40:55D-53.2). An applicant may file an appeal for an ongoing series
of charges by a professional during a period not exceeding six months
to demonstrate that they represent a pattern of excessive or inaccurate
charges. An applicant making use of this provision need not appeal
each charge individually.
(2)
The County Construction Board of Appeals shall hear
the appeal, render a decision thereon, and file its decision with
a statement of the reasons therefor with the Township or approving
authority not later than 10 business days following the submission
of the appeal, unless such period of time has been extended with the
consent of the applicant. The decision may approve, disapprove, or
modify the professional charges appealed from. A copy of the decision
shall be forwarded by certified or registered mail to the party making
the appeal, the Township, the approving authority, and the professional
involved in the appeal. Failure by the Board to hear an appeal and
render and file a decision thereon within the time limits prescribed
in this subsection shall be deemed a denial of the appeal for purposes
of a complaint, application, or appeal to a court of competent jurisdiction.
(3)
The County Construction Board of Appeals shall provide
rules for its procedure in accordance with this section. The Board
shall have the power to administer oaths and issue subpoenas to compel
the attendance of witnesses and the production of relevant evidence,
and the provisions of the "County and Municipal Investigations Law,"
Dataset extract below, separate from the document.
formula; system; method; remark; minimum segregation energy over all sites, relative to a substitutional site in bulk NiSi2 (negative if bound) [eV]
P_Ni at the Σ11 (113)[1-10] symmetric tilt grain boundary in CaF2-type NiSi2; one solute atom per 0.72 nm²; DFT (PBEsol); not checked against measurements; -1.19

P.L. 1953, c. 38 (N.J.S.A. 2A:67A-1 et seq.) shall apply.
(4)
During the pendency of any appeal, the Township or
approving authority shall continue to process, hear and decide the
application for development, and to inspect the development in the
normal course, and shall not withhold, delay or deny reviews, inspections,
signing of subdivision plats or site plans, the reduction or the release
of performance or maintenance guarantees, the issuance of construction
permits or certificates of occupancy, or any other approval or permit
because an appeal has been filed or is pending under this section.
The chief financial officer of the Township may pay charges out of
the appropriate escrow account or deposit for which an appeal has
been filed. If a charge is disallowed after payment to a professional
or consultant who is not an employee of the municipality, the professional
or consultant shall reimburse the municipality in the amount of any
such disallowed charge.
[Added 12-3-2002 by Ord. No. 40-11-2002]
The Township of Evesham Land Development Checklist
in the form set forth in Appendix A to this chapter is hereby adopted.
Applicants to all Boards governed by this chapter shall be required
to complete the Checklist and submit same with all other application
requirements.[1]
[1]
Editor's Note: Appendix A is included at the end of this chapter.
Any person who commences construction with respect to a site plan or a subdivision without Board approval or, once said approval has been granted, commences construction in violation of the conditions of said approval shall be punishable as provided in Chapter 1, General Provisions, Article I, of this Code. Each day that the violation occurs shall be deemed to be a separate violation.
In the Pinelands Area of Evesham Township, all applications for development approval reviewed under this article shall comply with the development standards of Chapter 160, Zoning, of the Code of the Township Evesham and also shall comply with the review procedures of Chapter 15, Land Use Administration, of the Code of the Township of Evesham.